**Problem description:**
Taking the listing below, restate word for word each line from the line with "computed VBM–CBM gap: 0.00 eV" to the line with "functional: optPBE-vdW", ends included, and stop there.

**Dataset entries:**
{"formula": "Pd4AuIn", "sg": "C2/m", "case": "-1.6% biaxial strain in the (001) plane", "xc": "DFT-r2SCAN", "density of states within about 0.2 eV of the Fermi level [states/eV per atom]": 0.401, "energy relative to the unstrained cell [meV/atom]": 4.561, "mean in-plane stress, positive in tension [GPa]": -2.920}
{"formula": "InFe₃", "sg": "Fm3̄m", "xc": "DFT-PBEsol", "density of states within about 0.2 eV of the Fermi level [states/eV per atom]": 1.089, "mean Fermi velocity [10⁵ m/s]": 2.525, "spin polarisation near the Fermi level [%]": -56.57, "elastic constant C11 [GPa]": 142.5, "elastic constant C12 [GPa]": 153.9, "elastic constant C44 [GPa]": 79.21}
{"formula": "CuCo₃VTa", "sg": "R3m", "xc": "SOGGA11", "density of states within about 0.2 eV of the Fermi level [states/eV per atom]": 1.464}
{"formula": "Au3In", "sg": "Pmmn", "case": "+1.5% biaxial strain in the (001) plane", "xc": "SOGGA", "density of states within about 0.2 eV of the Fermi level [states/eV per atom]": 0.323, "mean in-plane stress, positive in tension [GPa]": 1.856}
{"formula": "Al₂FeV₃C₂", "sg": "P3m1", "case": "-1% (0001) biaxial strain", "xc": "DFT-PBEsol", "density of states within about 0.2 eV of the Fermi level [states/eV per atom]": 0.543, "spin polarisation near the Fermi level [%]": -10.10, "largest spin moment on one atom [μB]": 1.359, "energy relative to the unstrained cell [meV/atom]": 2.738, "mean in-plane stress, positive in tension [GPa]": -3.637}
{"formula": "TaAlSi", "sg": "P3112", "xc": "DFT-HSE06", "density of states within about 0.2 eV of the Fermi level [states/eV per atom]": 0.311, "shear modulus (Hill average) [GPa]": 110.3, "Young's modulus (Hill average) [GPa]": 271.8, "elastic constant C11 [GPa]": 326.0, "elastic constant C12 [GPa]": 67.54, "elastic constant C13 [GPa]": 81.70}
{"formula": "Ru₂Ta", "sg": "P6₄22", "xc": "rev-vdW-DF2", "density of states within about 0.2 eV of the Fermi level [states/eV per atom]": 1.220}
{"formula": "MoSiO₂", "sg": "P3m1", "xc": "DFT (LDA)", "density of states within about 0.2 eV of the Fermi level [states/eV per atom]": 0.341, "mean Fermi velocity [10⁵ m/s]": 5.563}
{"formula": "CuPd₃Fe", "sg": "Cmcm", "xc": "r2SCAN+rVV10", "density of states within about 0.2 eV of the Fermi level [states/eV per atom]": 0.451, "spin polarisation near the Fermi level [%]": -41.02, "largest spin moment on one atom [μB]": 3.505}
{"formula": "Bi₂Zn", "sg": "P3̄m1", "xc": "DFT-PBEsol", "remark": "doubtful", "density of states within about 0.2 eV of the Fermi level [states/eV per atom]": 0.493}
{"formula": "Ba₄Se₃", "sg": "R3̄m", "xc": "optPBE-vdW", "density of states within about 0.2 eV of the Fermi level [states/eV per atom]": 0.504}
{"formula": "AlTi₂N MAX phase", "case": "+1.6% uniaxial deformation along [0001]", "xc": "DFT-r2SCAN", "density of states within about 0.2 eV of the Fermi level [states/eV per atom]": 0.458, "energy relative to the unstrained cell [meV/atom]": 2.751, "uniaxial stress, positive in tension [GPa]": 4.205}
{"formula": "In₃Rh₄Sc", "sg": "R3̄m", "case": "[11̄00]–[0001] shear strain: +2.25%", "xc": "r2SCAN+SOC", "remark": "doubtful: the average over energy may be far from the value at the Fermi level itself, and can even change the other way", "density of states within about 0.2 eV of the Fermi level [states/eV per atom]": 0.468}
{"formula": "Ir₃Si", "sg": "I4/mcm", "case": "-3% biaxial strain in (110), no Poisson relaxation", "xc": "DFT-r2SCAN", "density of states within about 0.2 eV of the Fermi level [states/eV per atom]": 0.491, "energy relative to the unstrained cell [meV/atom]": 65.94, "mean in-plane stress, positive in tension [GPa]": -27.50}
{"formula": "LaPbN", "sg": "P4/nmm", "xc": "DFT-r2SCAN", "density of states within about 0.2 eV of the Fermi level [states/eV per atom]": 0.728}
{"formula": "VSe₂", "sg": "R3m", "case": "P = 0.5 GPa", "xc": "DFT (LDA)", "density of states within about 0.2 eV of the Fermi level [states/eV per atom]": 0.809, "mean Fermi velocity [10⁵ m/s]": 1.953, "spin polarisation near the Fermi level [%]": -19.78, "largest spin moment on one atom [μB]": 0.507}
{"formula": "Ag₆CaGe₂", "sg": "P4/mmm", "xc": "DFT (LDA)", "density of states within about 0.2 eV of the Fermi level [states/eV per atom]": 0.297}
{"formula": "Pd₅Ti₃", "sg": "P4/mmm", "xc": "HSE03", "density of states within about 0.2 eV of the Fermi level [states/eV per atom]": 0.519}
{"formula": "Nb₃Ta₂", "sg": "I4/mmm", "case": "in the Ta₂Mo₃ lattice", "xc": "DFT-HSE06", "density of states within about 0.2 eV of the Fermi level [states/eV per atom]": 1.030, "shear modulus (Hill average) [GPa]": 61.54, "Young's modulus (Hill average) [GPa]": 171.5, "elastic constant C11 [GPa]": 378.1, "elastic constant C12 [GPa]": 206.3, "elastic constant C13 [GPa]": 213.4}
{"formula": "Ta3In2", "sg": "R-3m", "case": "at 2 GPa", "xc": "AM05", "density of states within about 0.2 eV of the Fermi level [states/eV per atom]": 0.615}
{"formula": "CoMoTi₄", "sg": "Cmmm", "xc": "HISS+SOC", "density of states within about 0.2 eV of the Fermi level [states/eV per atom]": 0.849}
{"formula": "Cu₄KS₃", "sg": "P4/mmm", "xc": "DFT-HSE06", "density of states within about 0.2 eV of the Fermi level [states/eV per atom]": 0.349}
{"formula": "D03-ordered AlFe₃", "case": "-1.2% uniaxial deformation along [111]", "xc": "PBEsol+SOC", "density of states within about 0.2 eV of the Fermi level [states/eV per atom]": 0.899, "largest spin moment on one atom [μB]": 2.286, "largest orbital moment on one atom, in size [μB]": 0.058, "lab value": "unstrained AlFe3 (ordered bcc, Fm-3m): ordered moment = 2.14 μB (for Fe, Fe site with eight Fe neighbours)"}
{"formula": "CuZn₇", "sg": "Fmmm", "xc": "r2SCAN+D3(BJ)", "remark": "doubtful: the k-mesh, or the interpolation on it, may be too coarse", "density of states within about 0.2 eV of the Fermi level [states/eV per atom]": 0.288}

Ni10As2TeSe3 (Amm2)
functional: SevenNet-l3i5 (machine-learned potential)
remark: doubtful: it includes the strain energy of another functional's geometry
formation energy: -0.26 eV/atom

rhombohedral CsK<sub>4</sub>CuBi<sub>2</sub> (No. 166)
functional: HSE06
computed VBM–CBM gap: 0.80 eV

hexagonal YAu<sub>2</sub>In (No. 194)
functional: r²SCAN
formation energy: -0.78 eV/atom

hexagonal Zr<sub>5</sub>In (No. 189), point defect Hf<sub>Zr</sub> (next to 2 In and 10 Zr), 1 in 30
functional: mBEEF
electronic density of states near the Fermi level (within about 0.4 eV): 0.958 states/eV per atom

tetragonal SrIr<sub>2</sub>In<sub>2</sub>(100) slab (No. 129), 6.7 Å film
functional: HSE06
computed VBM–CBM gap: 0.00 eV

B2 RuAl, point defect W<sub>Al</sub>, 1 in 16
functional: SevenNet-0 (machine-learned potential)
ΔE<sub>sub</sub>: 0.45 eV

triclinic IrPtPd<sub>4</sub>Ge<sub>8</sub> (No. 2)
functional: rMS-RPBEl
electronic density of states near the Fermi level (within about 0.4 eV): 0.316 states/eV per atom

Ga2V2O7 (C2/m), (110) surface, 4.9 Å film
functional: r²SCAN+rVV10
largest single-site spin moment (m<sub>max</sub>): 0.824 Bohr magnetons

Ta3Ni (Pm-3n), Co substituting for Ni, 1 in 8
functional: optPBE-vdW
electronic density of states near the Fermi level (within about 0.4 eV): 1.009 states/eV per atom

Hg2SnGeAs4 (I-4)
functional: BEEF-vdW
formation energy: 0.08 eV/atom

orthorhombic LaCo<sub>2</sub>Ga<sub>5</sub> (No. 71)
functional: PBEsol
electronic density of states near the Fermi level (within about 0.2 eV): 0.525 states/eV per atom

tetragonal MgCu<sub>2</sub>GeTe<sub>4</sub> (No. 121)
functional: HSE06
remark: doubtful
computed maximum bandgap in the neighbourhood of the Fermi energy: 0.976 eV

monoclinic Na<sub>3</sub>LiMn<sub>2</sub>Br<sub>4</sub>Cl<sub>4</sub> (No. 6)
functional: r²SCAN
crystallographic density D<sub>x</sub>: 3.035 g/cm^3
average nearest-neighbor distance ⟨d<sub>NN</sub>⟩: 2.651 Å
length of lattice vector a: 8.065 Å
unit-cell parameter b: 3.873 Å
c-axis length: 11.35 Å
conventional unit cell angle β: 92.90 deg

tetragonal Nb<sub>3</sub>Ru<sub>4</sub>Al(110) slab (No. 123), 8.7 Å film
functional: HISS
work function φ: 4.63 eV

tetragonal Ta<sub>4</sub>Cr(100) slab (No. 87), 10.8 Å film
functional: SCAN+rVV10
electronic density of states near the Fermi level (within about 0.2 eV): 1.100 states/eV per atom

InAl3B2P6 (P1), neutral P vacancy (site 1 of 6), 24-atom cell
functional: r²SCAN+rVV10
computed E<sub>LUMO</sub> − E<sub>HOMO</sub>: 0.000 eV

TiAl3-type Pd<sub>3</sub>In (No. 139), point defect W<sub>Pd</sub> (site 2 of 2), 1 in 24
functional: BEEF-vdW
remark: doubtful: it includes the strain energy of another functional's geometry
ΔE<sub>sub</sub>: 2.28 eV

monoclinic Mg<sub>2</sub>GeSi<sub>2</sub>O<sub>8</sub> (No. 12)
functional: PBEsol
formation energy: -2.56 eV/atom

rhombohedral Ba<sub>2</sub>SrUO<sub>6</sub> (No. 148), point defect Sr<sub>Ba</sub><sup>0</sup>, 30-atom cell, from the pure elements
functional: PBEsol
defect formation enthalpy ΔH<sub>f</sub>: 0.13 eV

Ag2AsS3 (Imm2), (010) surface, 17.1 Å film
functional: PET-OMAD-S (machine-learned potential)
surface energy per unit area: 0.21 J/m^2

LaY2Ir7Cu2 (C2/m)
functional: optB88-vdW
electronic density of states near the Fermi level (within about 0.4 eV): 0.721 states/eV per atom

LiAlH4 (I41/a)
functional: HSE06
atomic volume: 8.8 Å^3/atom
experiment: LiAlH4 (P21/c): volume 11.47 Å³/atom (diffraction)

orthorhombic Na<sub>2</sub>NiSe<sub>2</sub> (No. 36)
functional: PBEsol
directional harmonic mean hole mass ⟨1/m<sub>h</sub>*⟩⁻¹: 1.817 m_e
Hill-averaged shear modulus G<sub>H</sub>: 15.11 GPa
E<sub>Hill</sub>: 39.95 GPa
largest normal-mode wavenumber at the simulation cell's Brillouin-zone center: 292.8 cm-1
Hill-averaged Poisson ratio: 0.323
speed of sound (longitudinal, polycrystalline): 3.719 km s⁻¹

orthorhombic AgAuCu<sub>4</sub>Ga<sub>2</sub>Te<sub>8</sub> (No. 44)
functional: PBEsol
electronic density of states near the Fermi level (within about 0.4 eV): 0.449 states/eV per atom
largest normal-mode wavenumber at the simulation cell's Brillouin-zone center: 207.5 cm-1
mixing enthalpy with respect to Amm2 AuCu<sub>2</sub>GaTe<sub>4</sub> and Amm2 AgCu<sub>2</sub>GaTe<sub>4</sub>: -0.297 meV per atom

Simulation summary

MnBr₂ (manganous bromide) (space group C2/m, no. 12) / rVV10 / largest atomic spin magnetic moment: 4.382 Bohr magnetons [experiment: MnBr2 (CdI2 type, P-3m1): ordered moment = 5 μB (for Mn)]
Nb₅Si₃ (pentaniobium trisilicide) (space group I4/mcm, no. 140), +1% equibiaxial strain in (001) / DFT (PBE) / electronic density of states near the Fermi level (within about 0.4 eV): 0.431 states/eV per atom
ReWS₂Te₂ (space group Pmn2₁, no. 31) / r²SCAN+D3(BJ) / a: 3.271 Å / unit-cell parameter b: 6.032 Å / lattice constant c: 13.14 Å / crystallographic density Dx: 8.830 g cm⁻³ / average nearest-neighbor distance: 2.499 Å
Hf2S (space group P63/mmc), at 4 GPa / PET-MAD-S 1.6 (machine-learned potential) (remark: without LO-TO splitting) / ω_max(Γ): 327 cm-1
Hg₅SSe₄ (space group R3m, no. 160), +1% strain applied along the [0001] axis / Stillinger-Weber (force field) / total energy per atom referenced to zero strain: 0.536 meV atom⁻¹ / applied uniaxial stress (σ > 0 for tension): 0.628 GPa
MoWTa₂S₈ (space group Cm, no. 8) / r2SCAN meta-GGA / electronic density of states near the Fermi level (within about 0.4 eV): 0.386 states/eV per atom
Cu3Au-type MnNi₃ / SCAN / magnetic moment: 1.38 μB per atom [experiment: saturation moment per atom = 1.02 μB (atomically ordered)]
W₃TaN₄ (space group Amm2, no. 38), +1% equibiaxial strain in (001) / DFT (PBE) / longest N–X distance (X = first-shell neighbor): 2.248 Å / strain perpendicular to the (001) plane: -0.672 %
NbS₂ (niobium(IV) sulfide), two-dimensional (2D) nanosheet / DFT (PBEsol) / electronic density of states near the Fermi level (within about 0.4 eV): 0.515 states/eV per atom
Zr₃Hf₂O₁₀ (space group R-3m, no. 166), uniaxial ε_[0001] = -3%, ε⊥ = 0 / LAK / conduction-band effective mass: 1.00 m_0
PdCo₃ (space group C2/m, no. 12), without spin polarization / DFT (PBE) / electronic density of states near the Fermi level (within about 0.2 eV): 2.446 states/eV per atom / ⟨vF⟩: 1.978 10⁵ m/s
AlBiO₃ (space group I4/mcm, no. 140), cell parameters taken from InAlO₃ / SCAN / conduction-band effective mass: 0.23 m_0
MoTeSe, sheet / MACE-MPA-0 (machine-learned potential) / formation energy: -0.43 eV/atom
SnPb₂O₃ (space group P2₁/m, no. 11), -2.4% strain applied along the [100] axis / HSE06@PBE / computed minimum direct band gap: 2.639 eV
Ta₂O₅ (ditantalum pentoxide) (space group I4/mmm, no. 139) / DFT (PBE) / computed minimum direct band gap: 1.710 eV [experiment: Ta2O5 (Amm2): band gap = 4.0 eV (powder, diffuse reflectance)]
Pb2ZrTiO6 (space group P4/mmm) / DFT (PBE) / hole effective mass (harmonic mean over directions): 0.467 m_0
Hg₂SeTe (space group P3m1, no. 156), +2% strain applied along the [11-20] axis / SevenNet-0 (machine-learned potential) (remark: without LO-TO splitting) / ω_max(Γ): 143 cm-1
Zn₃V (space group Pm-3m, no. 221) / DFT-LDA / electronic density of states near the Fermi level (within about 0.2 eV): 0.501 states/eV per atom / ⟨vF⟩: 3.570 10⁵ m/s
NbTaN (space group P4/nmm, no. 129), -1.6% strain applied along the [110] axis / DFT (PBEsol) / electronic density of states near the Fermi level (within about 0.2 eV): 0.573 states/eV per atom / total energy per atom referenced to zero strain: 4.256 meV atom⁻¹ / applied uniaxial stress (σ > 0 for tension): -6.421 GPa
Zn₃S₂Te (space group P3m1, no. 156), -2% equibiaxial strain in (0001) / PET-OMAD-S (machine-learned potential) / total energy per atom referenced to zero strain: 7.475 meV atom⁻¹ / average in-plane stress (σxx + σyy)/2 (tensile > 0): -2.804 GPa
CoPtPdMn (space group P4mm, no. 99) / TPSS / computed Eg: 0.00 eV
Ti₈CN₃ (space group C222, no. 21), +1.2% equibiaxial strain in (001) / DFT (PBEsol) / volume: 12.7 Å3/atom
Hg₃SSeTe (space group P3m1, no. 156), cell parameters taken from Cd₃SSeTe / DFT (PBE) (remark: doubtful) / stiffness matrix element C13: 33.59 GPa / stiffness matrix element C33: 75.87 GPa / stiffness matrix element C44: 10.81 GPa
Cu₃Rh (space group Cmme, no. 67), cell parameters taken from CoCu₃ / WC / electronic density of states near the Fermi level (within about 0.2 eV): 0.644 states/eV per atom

**Exercise solution:**
computed VBM–CBM gap: 0.00 eV

B2 RuAl, point defect W<sub>Al</sub>, 1 in 16
functional: SevenNet-0 (machine-learned potential)
ΔE<sub>sub</sub>: 0.45 eV

triclinic IrPtPd<sub>4</sub>Ge<sub>8</sub> (No. 2)
functional: rMS-RPBEl
electronic density of states near the Fermi level (within about 0.4 eV): 0.316 states/eV per atom

Ga2V2O7 (C2/m), (110) surface, 4.9 Å film
functional: r²SCAN+rVV10
largest single-site spin moment (m<sub>max</sub>): 0.824 Bohr magnetons

Ta3Ni (Pm-3n), Co substituting for Ni, 1 in 8
functional: optPBE-vdW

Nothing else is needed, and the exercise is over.